Ravenswood: The Steelworkers' victory
By Mary
Owen
RAVENSWOOD: The Steelworkers' Victory & the
Revival of American Labor by Tom Juravich & Kate
Bronfenbrenner. ILR Press, 1999, 296 pages. $29.95.
"When the Ravenswood Aluminum Company locked out 1,700
workers on Oct. 31, 1990, it hardly looked like a big
opportunity for labor," say authors Tom Juravich and Kate
Bronfenbrenner in their new book about this labor struggle in
the United States.
Yet from this inauspicious beginning in West Virginia,
members of Ravenswood Local 5668 and the Steelworkers' Union
developed a fight back that reached around the globe. Their
intrepid battle marked the birth of a new type of strategic
organizing--known as escalation--that helped turn around a
decade of union-busting defeats.
The book movingly chronicles the day-in, day-out dynamics of
a lockout that lasted nearly two years. The book opens with the
death of Jimmy Rider in the summer of 1990--overcome while
working forced overtime with molten aluminum in the plant's
broiling pot rooms. His death and several others were a brutal
sign of how things would go under new owners who bought the
plant from Kaiser Aluminum.
Next came the ominous erection of a virtual fortress around
the factory--complete with barbed wire and security
goons--followed by the Oct. 31 lockout of the workers when
their contract ended. Many were middle aged and had been at the
plant their entire working lives. As with numerous strikes and
lockouts before--from the PATCO air traffic controllers to
Hormel, Phelps Dodge, International Paper and others--the
company hired scabs to "permanently replace" the workers. Or so
they thought.
But this lockout would be different, Juravich and
Bronfenbrenner explain. Faced with seemingly insurmountable
odds Local 5668, and eventually the Steelworkers international
union, launched an innovative battle against the filthy-rich,
multinational conglomerate bent on breaking the union. The
workers, with a militant history of fighting concessions,
dubbed the plant "Fort RAC." Bolstered by community and labor
support, they made good their vow to last "one day longer" than
the company.
The book details every aspect of the campaign. Some workers
followed trucks delivering scab aluminum to "end users" like
Budweiser and Coca Cola so they could pressure them to stop
buying from RAC. They leafleted the Super Bowl and Kentucky
Derby to alert consumers. Women workers from the plant and
family members of locked-out workers formed a Women's Support
Group that played a crucial role in keeping the struggle
going.
Fort Unity was constructed near the union office to welcome
solidarity delegations. Younger workers got involved. Lock ed
out workers who had never left West Virginia flew to Europe to
meet with unionists and exert international economic pressure
on the global company.
And the Steelworkers targeted Mark Rich--known as "Aluminum
Finger" among his competitors in the cutthroat world of metals
trading--costing him huge deals in Venezuela and
Czechoslovakia. Rich was a profit-hungry U.S. billionaire
wanted on tax evasion charges who was ruining RAC workers'
lives from his Swiss hideout.
The union's Mark Rich "wanted" poster became a trademark of
the campaign, which kept going and going until the company was
finally forced back to the table to bargain a decent
settlement.
The authors criticize the Steelworkers international union
for waiting five months before getting involved. But once the
international took RAC on, they point out, the union stayed
with the struggle until the workers marched triumphantly back
through the plant gates on June 29, 1992.

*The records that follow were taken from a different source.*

Properties predicted by machine learning for known or invented materials (not first-principles results):

[ML-r2SCAN+rVV10] ordered K₀.₅Li₀.₅AgCl₂ (space group I222, no. 23): energy offset between the first and second valence bands = 1.527 eV
[ML-r2SCAN] ordered Ba₀.₄Ca₀.₆TcNO₄ (space group P1, no. 1): energy offset between the first and second valence bands = 0.013 eV
[ML-r2SCAN] In₂N₂O₂Sn (space group P3̄m1, no. 164): energy offset between the first and second valence bands = 0.002 eV
[ML-r2SCAN] Hg2SiO4 (space group I-42d): energy offset between the first and second valence bands = 0.011 eV
[ML-r2SCAN+rVV10] Br₆H₁₂PbSSi₉ (space group P1̄, no. 2): energy offset between the first and second valence bands = 0.135 eV
[ML-r2SCAN] Li₂O₇Se₂ (space group P2₁/c, no. 14): energy offset between the first and second valence bands = 0.000 eV
[ML-r2SCAN+rVV10] AsInSeZn (space group R3m, no. 160): energy offset between the first and second valence bands = 0.000 eV
[ML-r2SCAN] F₆GaK₂Tl (space group Fm3̄m, no. 225): energy offset between the first and second valence bands = 1.875 eV
[ML-r2SCAN] AlO(OH) (space group Pnma): energy offset between the first and second valence bands = 0.037 eV
[ML-r2SCAN+rVV10] F₂O₆Si₂Sn₂Sr (space group R3̄m, no. 166): energy offset between the first and second valence bands = 0.816 eV
[ML-r2SCAN] H₃₂O₃S₈Se₂₁ (space group P4̄m2, no. 115): energy offset between the first and second valence bands = 0.008 eV
[ML-r2SCAN] Al₇BiCs₇Cu₁₄NaTe₃₀ (space group P1̄, no. 2): energy offset between the first and second valence bands = 0.014 eV
[ML-r2SCAN] AuBaBiSe₃ (space group P2₁/m, no. 11): energy offset between the first and second valence bands = 0.387 eV
[ML-r2SCAN] MgMo2O7 (space group P-1): energy offset between the first and second valence bands = 0.009 eV
[ML-r2SCAN] UMoO6 (space group Amm2): energy offset between the first and second valence bands = 0.090 eV
[ML-r2SCAN+rVV10] Cs2Li3Br5 (space group C2/m): energy offset between the first and second valence bands = 0.034 eV
[ML-r2SCAN+rVV10] C₁₃H₁₃NOSe (space group P2₁, no. 4): energy offset between the first and second valence bands = 0.001 eV
[ML-r2SCAN] BrH₃Sr₂ (space group P3̄m1, no. 164): energy offset between the first and second valence bands = 1.946 eV
[ML-r2SCAN+rVV10] NaPaRb₂S₄ (space group P2/m, no. 10): energy offset between the first and second valence bands = 0.270 eV
[ML-r2SCAN] Rb4MoF10 (space group Cm): energy offset between the first and second valence bands = 0.044 eV
[ML-r2SCAN] Hf₆N₉Nd (space group Cmcm, no. 63): energy offset between the first and second valence bands = 0.015 eV
[ML-r2SCAN+rVV10] Cl₁₄CsFr₃Ge₅ (space group P3m1, no. 156): energy offset between the first and second valence bands = 0.648 eV
[ML-r2SCAN] PrS₆Y₃ (space group P2₁/m, no. 11): energy offset between the first and second valence bands = 0.360 eV
[ML-r2SCAN+rVV10] Br₄Zr (space group C2/m, no. 12): energy offset between the first and second valence bands = 0.010 eV
[ML-r2SCAN+rVV10] ordered Ge₀.₅Sn₀.₅F₃ (space group P2/c, no. 13): energy offset between the first and second valence bands = 0.244 eV
[ML-r2SCAN+rVV10] EuH₂I₂Sr (space group P4mm, no. 99): energy offset between the first and second valence bands = 0.008 eV
[ML-r2SCAN] Be₂GaN₄P (space group I4̄2m, no. 121): energy offset between the first and second valence bands = 0.156 eV
[ML-r2SCAN] RbGe3NbO9 (space group P-6c2): energy offset between the first and second valence bands = 0.002 eV
[ML-r2SCAN] Br₈Cs₃Tc (space group R3m, no. 160): energy offset between the first and second valence bands = 0.016 eV
[ML-r2SCAN] Ba2SbN3 (space group Cmcm): energy offset between the first and second valence bands = 0.005 eV
[ML-r2SCAN+rVV10] Br₃ISe (space group Pmn2₁, no. 31): energy offset between the first and second valence bands = 0.002 eV
[ML-r2SCAN] F₂₆H₁₄Rb₁₄Sn₃SrZn₇ (space group P3m1, no. 156): energy offset between the first and second valence bands = 0.690 eV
Estimates, from a fitted model

For each compound: ML-estimated refractive index; ML-estimated formation enthalpy [eV/atom]; ML-estimated electronic permittivity
Li3Ga0.0472B0.0118SbO4.089, 1.80 -2.12 3.2
NbSe4Tl3, 2.98 -0.58 7.8
K2Si3H4WO12, 1.60 -2.28 2.5
AsFO, 1.71 -1.73 3.0
CuScO3, 2.61 -2.28 6.5
Cs2Mg1.95Zn0.05Cr3O12, 1.85 -2.17 3.3
Li3B2V0.06P2.94H2O13, 1.54 -2.40 2.4
H4Li2O6W, 1.63 -1.72 2.6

a SrCu<sub>8</sub>Sn<sub>7</sub>SbP<sub>7</sub>(114) slab (#115) was studied in ML-r2SCAN, where its work function Φ equals 4.47 eV. Within ML-r2SCAN, a ScPd<sub>3</sub>(111) slab (#221) is found to have a work function Φ of 4.42 eV. Within ML-r2SCAN, the (001) surface of HgAu2In4Te8 (P-42m) is found to have a work function Φ of 4.91 eV. Within ML-r2SCAN+rVV10, the (10-110) surface of Si2Te3 (R-3m) is found to have a work function Φ of 4.79 eV. Within ML-r2SCAN, a Ta<sub>4</sub>Ga<sub>9</sub>Si<sub>3</sub>W<sub>16</sub>(103) slab (#81) is found to have a work function Φ of 4.43 eV. a Nb<sub>3</sub>GaAl<sub>8</sub>(011) slab (#71) was studied in ML-r2SCAN, where its work function Φ equals 4.34 eV. a PrPt<sub>8</sub>P<sub>2</sub>(001) slab (#12) was studied in ML-r2SCAN, where its work function Φ equals 5.09 eV. The (01-18) surface of Fe9Ge (R-3m) was studied in ML-r2SCAN, where its work function Φ equals 4.64 eV.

Q: What does ML-r2SCAN+rVV10 give for ZnBeTe2 (space group Pca21, No. 29)?
A: The electron effective mass m* is 0.47 m₀.

Q: What does ML-r2SCAN+rVV10 give for Nb3SCl7 (space group P3m1, No. 156)?
A: The electron effective mass m* is 3.9 m₀.

Task: estimate the ML-DFT (r2SCAN) result for Ca4TiSn3O12 (space group R-3).
Answer: electron effective mass m* 2.04 m₀

Task: estimate the ML-DFT (r2SCAN) result for Ba2Y4NF19 (space group I-42m, No. 121).
Answer: electron effective mass m* 29 m₀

Task: estimate the ML-r2SCAN with HSE06's shift result for Si0.69Ge0.21Al0.1O1.95 glass (remark: a learned potential made the glass; this method failed a lab check).
Answer: refractive index at 633 nm 1.505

# Output of a DFT surrogate for materials that may not exist

We ran an ML model of a dielectric-dependent hybrid+SOC on the SrZrxHf1−xO3 (x = 0.75)/KTaO3 interface, coherently strained to (001)-oriented SrTiO3 (remark: this method failed a lab check) and found that its valence band offset of the first layer with respect to the second layer is -0.1 eV.

When the Ba0.5Sr0.5Hf0.25Ti0.75O3/NaNbO3 interface, coherently strained to (001)-oriented Ba0.5Sr0.5TiO3 is calculated with an ML model of a dielectric-dependent hybrid+SOC (remark: this method failed a lab check), the valence band offset of the first layer with respect to the second layer is 0.1 eV.

We ran an ML model of a dielectric-dependent hybrid+SOC on the CaSnO3/LaAlxLu1−xO3 (x = 0.5) interface, coherently strained to (001)-oriented SrZrO3 (remark: this method failed a lab check) and found that its valence band offset of the first layer with respect to the second layer is -0.9 eV.

When the SrGeO3/NaSbO3 interface, coherently strained to (001)-oriented NaSbO3 is calculated with an ML model of a dielectric-dependent hybrid+SOC (remark: this method failed a lab check), the valence band offset of the first layer with respect to the second layer is 1.1 eV.

When BiAl0.75Sc0.25O3/LaAlO3 on SrTiO3(001) is calculated with an ML model of a dielectric-dependent hybrid+SOC (remark: this method failed a lab check), the valence band offset of the first layer with respect to the second layer is 0.8 eV.

When the SrSnxTi1−xO3 (x = 0.25)/KNbO3 interface, coherently strained to (001)-oriented KTaO3 is calculated with an ML model of a dielectric-dependent hybrid+SOC (remark: this method failed a lab check), the valence band offset of the first layer with respect to the second layer is -0.1 eV.

When the KTaxSb1−xO3 (x = 0.25)/NaSbO3 interface, coherently strained to (001)-oriented LaAlO3 is calculated with an ML model of a dielectric-dependent hybrid+SOC (remark: this method failed a lab check), the valence band offset of the first layer with respect to the second layer is 0.4 eV.

When the NaxAg1−xNbO3 (x = 0.5)/BiGaO3 interface, coherently strained to (001)-oriented NdGaO3 is calculated with an ML model of a dielectric-dependent hybrid+SOC (remark: this method failed a lab check), the valence band offset of the first layer with respect to the second layer is -0.1 eV.

We ran an ML model of a dielectric-dependent hybrid+SOC on the β-(InxGa1−x)2O3 (x = 0.125)/β-Al1.25In0.5Ga0.25O3 interface, coherently strained to (001)-oriented β-Al0.5Ga1.5O3 (remark: this method failed a lab check) and found that its valence band offset of the first layer with respect to the second layer is 0.1 eV.

When the β-Al0.25In0.5Ga1.25O3/β-(AlxGa1−x)2O3 (x = 0.375) interface, coherently strained to (001)-oriented β-Ga2O3 is calculated with an ML model of a dielectric-dependent hybrid+SOC (remark: this method failed a lab check), the valence band offset of the first layer with respect to the second layer is 0.2 eV.

When the β-Al0.75In0.5Ga0.75O3/β-Al0.25In0.25Ga1.5O3 interface, coherently strained to (010)-oriented β-Al1.25In0.5Ga0.25O3 is calculated with an ML model of a dielectric-dependent hybrid+SOC (remark: this method failed a lab check), the valence band offset of the first layer with respect to the second layer is 0.0 eV.

We ran an ML model of a dielectric-dependent hybrid+SOC on the NaNbO3/BaHfxTi1−xO3 (x = 0.25) interface, coherently strained to (001)-oriented NdGaO3 (remark: this method failed a lab check) and found that its valence band offset of the first layer with respect to the second layer is -0.2 eV.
Neural-network predictions for known or invented materials (not first-principles results):

With ML-r²SCAN+rVV10 with HSE06 band edges, we obtain for I4/mmm Ba2ZrS4(001) on P-43m Cu3NbS4(100) a valence band offset Ev(Ba₂ZrS₄) − Ev(Cu₃NbS₄) of 0.42 eV.
Calculations on the (110) facet of MgNb₂O₄ [Pbcm] (from the bulk band edges) with ML-r2SCAN yield an ionization potential of 4.06 eV.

Within ML-r2SCAN, the InVO2(10-10) surface in P6_3mc is found to have an electron work function of 3.74 eV. the ZrAsAl(11-20) surface in P6_3/mmc was studied in ML-r2SCAN+rVV10, where its specific surface energy equals 1.16 J m⁻². Co4YMg in F-43m was studied in ML-r2SCAN, where its E_f equals -0.04 eV/atom. CuThSi in P6_3/mmc was studied in ML-r2SCAN, where its bulk modulus B0 equals 117 GPa. the Ga3Pd4Si(11-23) surface in R3 was studied in ML-r2SCAN, where its specific surface energy equals 1.24 J m⁻². Within ML-PBEsol + spin-orbit coupling, Nb2SnSb2W in P6_3/mmc is found to have an electrical resistivity at 300 K of 64 μΩ cm. 65.3Ta2O5-18.2TiO2-16.5HfO2 glass (mol%) was studied in ML-r2SCAN+rVV10 (remark: a learned potential made the glass), where its ρ equals 7.38 g/cc. the ZnTe(110)/Ti5Si3 interface was studied in ML-r2SCAN, where its specific interface energy γi equals 1.03 J m⁻². Y6TeO12 in R-3 was studied in ML-HSE06, where its predicted E_gap equals 4.78 eV. Within ML-r2SCAN, Si0.78Sr0.22O0.352N0.952 glass (remark: a learned potential made the glass) is found to have a static dielectric constant ε0 of 9.6. PdRbCs3I6Br4 in P4/mmm was studied in ML-r2SCAN+rVV10, where its predicted E_gap equals 0.48 eV. Within ML-r2SCAN, AlSb2O6 in P4_2/mnm is found to have an E_f of -1.91 eV/atom. Within ML-r2SCAN+rVV10, the (110) surface of AlGaSb2 in Pmc21 is found to have a VBM depth below vacuum of 4.86 eV. the SnGeTe2(010) surface in Pmc2_1 (from the bulk band edges) was studied in ML-r2SCAN+rVV10, where its VBM depth below vacuum equals 4.36 eV. Within ML-r2SCAN, AlInHf4N2 in Pmmm is found to have a shear modulus G of 98 GPa. Within ML-r2SCAN+rVV10, monoclinic As2Te3(100) grown on delafossite PtCoO2(0001) (remark: this method failed a lab check) is found to have a separation work of 3.24 J m⁻².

Predictions of a model fitted to DFT (not first-principles results).

ML-r²SCAN predicts that Hf4InGaC2 [P-6m2] has a plasma energy of 4.1 eV. ML-r²SCAN+rVV10 predicts that (SiO2)0.447(ZnO)0.436(B2O3)0.117 glass (remark: a learned potential made the glass) has a ΔE_form of -2.4 eV per atom. ML-r²SCAN predicts that amorphous Si41Al31La28 oxide (remark: a learned potential made the glass) has an estimated band gap including tail states of 4.4 eV. ML-r²SCAN+rVV10 with HSE06 band edges gives I4/mmm Bi2O2Se(101) on P21 Te2O5(001), fit 2 a valence-band offset (Bi2O2Se minus Te2O5) of 2.6 eV.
ML-r2SCAN predicts that monoclinic Zr$_9$Li$_2$C$_6$O$_6$ (C2/m, No. 12) has a formation energy of -2.0 eV atom⁻¹.
ML-r2SCAN predicts that hexagonal AgCo$_3$Al$_{20}$ (P6$_3$/mcm, No. 193) has a bare plasma frequency ω$_{pl}$ of 3.6 eV.
ML-r²SCAN+rVV10 with HSE06 band edges gives monolayer BiOI on Ti(10-11) (remark: this method failed a lab check) a Φ$_{Bn}$ of -0.7 eV.
ML-r²SCAN+rVV10 gives tetragonal YSr$_4$Se$_5$(110) (I4/m, No. 87) a vacuum work function of 2.1 eV.
ML-r2SCAN gives cubic Ba$_3$B$_2$N$_4$ (Pm-3m, No. 221) a bulk modulus B$_0$ of 69 GPa.
ML-HSE06 predicts that triclinic Ti$_{11}$SrO$_{20}$ (P-1, No. 2) has an estimated E$_g$ of 1.3 eV.
ML-r²SCAN+rVV10 with HSE06 band edges predicts that V$_2$AlC(0001) on top of LiOH(001) (remark: this method failed a lab check) has a Φ$_{Bn}$ of 1.3 eV.
ML-r²SCANh gives orthorhombic CrSi$_{11}$O$_{25}$ (Fddd, No. 70) an optical dielectric constant of 2.3.
ML-r2SCAN gives orthorhombic TaSiO$_4$ (Amm2, No. 38) a shear modulus of 82 GPa.
ML-r2SCAN gives rhombohedral PdNiO$_3$ (R-3, No. 148) (remark: without LO-TO splitting) a maximum zone-center phonon frequency (no LO-TO splitting) of 614 cm^-1.
ML-r2SCAN predicts that trigonal Ru$_3$WSc$_2$ (P-3m1, No. 164) has a bare plasma frequency ω$_{pl}$ of 3.6 eV.
ML-r2SCAN predicts that orthorhombic FeAc$_2$AsP$_3$ (P2$_1$2$_1$2$_1$, No. 19) has a formation energy of -1.0 eV atom⁻¹.
an ML model of the study of adsorption in HSE06 (starting from r²SCAN's structures) gives cubic RuZr$_7$N$_8$(100) (Fm-3m, No. 225) an E$_{ad}$ of H using HSE06 of -0.9 eV.
ML-r2SCAN gives amorphous cobalt-iron-nickel-tantalum alloy (42 at.% Co, 36 at.% Fe, 15 at.% Ni and 7 at.% Ta) (remark: a learned potential made the glass; the modulus is about 15% above a fully relaxed glass's) an E-modulus of 157 GPa.
ML-r2SCAN predicts that monoclinic AgIr$_2$La$_2$ (C2/c, No. 15) has a bare plasma frequency ω$_{pl}$ of 2.5 eV.
ML-r²SCAN+rVV10 gives orthorhombic Tl$_2$Y$_3$P$_3$Se$_3$S (Pnma, No. 62) a formation energy of -1.4 eV atom⁻¹.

Machine-learning estimates for possibly hypothetical materials (not calculations).

ML-HSE06+D3 gives Cd5Zn(OH)S5Br in Pm an estimated band gap of 2.22 eV.
ML-HSE06 gives Sr2YbNb4O8Te in P2_1/m an estimated band gap of 0.78 eV.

Learned estimates of DFT results for known or invented materials (not first-principles results):

When Cu6H5In (Cmmm, No. 65) is calculated with ML-DFT-r2SCAN, the cohesive energy is 3.1 eV/atom.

Q: What does ML-HSE give for the (11-20) facet of magnesium metastannate [R-3] (from the bulk band edges)?
A: The ionization potential (IP) is 8.8 eV.

Q: What does ML-HSE give for the (001) facet of Nd2MgS4 [Pnma] (from the bulk band edges) (remark: 4f levels left out)?
A: The ionization potential (IP) is 6.7 eV.

Q: What does an ML model of a dielectric-dependent hybrid + spin-orbit coupling give for the lead metastannate/BaZr0.25Ti0.75O3 heterojunction, strained to LaInO3 (001) (remark: this method failed a lab check)?
A: The valence band discontinuity ΔEv (positive if higher in PbSnO3) is 0.4 eV.

Task: estimate the ML-r²SCAN result for PtRh2B2 [Cc].
Answer: ΔEf -0.3 eV/atom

Crystal & Space group & Case & Functional & Remark & Result \\
\hline
single-layer PtSe2 contacted by Fe(100) & - & - & ML-r²SCAN+rVV10 & - & unrelaxed work of separation 2.42 J/m² \\
glassy InGeAsSb (atomic ratio In:Ge:As:Sb = 22:9:50:19) & - & - & ML-r²SCAN+rVV10 & a learned potential made the glass & Young's modulus 42.8 GPa \\
CaCr(VCo4)2 & P-1 & - & ML-r²SCAN+U & - & formation energy 0.04 eV per atom \\
glassy Hf–Ba–Zr–O–N (13.9 at.% Hf, 13.5 at.% Ba, 13.5 at.% Zr, 41.5 at.% O and 17.8 at.% N) & - & - & ML-r²SCAN with HSE06's shift & a learned potential made the glass; this method failed a lab check & estimated Tauc gap 3.46 eV \\
tetragonal Al2Mo3H(112) slab & I-4m2, tetragonal & - & ML-DFT-r2SCAN & - & work function 4.30 eV \\
Zr3NbN4 & Cmmm & - & ML-DFT-r2SCAN & - & resistivity at 300 K 27.2 μΩ cm \\
ZnP2 & P43212 & C on P's site & ML-r²SCAN with HSE06 band edges & further charges may be stable & transition level above valence band (0/-1) 0.54 eV \\
film of BaF2(110) on SrTiN2(001) & - & - & ML-r²SCAN+rVV10 & this method failed a lab check & work of separation 0.66 J/m² \\
rhombohedral Li4SrSb2 & R-3m, rhombohedral & point defect V_{Li}, growth conditions most conducive to defect formation & ML-r²SCAN with HSE06 band edges & further charges may be stable & formation energy with Fermi level in mid gap 0.01 eV \\
orthorhombic PbTl2O5(121) slab & Pnma, orthorhombic & - & ML-DFT-r2SCAN & - & surface energy 0.70 J/m² \\
film of KI(100) on GeAsSe(001), coincidence cell 2 & - & - & ML-r²SCAN+rVV10 & this method failed a lab check & work of separation 0.20 J/m² \\
trigonal TaW2Mn4B4 & P-31m, trigonal & - & ML-DFT-r2SCAN & - & bulk modulus 235 GPa \\
glassy W–P–Hf–O (18.2 at.% W, 5.5 at.% P, 2.6 at.% Hf and 73.6 at.% O) & - & - & ML-r²SCAN+rVV10 & a learned potential made the glass & formation energy -2.35 eV/atom \\
orthorhombic Y2ZrS5 & Cmcm, orthorhombic & - & ML-r²SCAN and r²SCAN+rVV10 & - & electronic permittivity 5.85 \\
a-FeZrB (atomic ratio Fe:Zr:B = 41:31:28) & - & - & ML-DFT-r2SCAN & a learned potential made the glass & formation energy -0.15 eV/atom \\
Pd2B contact to BeTe(110) & - & - & ML-DFT-r2SCAN & - & interface energy 0.76 J/m² \\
Ti22Ge5Pt2N14 (space group P-6m2), (11-20) surface | ML-DFT-r2SCAN | vacuum work function 3.5 eV
tetragonal NbAs(001) on a cubic BN(100) substrate, coincidence cell 2 | ML-r2SCAN+rVV10 with HSE06 band edges (remark: this method failed a lab check) | electron barrier height 3.0 eV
Sn<sub>6</sub>CuRu in C2/m / ML-r²SCAN+rVV10 / bulk modulus: 79 GPa
Pd<sub>2</sub>La<sub>2</sub>Se in P6<sub>2</sub>22 / ML-r²SCAN+rVV10 / bulk modulus: 79 GPa
La2Al2Si in Cmcm / ML-r²SCAN / bulk modulus: 65 GPa
HfZr<sub>2</sub>Te<sub>4</sub>Pd<sub>27</sub>Se<sub>2</sub> in I4/mmm / ML-r²SCAN / bulk modulus: 78 GPa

Compound & Symmetry & System & Method & Remark & Result \\
\hline
tetragonal PdSrF$_{4}$ & I4/mcm, No. 140 & - & ML-r2SCAN meta-GGA & - & CBM effective mass 2.70 mₑ \\
MgSe & P63/mmc & - & ML-r²SCAN+rVV10 & - & incompressibility 66 GPa \\
triclinic Ga$_{4}$MgNa$_{2}$S$_{12}$ & P1, No. 1 & - & ML-r²SCAN+rVV10 & - & m$_{h}$ 3.04 mₑ \\
Ba$_{3}$P$_{2}$O$_{8}$(0001) [R-3m] with a Ti(10-10) [P6$_{3}$/mmc] overlayer & - & - & ML-r²SCAN+rVV10 with HSE06 band edges & this method failed a lab check & Schottky barrier height for electrons 1.77 eV \\
P42/nmc ZrO2(001) on R-3m SrCN2(11-20) & - & - & ML-r²SCAN+rVV10 with HSE06 band edges & - & valence-band edge of the film above that of the substrate -1.90 eV \\
triclinic HfMnSrN$_{3}$ & P-1, No. 2 & - & ML-HSE06 hybrid DFT & - & optical dielectric constant 7.37 \\
monoclinic Y$_{5}$SeS$_{5}$ & P2$_{1}$/c, No. 14 & - & ML-r2SCAN meta-GGA & - & estimated energy band gap 0.00 eV \\
orthorhombic Pd$_{3}$Ta$_{2}$Se$_{8}$ & Pbam, No. 55 & Fe substitutional on Ta & ML-HSE06 hybrid DFT & further charges may be stable & acceptor ionization energy (0/-1) 0.47 eV \\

Properties predicted by machine learning (not first-principles results).

With ML-r²SCAN+rVV10, we obtain for P4MnS7 [P-3m1] a predicted electronic band gap of 0.66 eV.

Above all, Ravenswood sensitively portrays the transforming
impact of a labor struggle on the workers themselves--the
hardships, the tough decisions, and growing solidarity that
fuels their will to struggle. "A labor dispute can be almost
the beginning of your life, in some ways," the book quotes
Marge Flanigan of the Women's Support Committee as saying.
In a replay of the RAC struggle, workers at Kaiser Aluminum
plants have been locked out since January of this year. But now
the Ravenswood workers are right there to support them, telling
their story and sharing their experiences. Since they went back
to work, RAC workers have also donated $160,000 to support
other striking and locked-out workers, including a recent
$3,700 donation to Kaiser workers.
Ravenswood gives an honest, inspiring look at how such
solidarity is forged and how to build it in the future.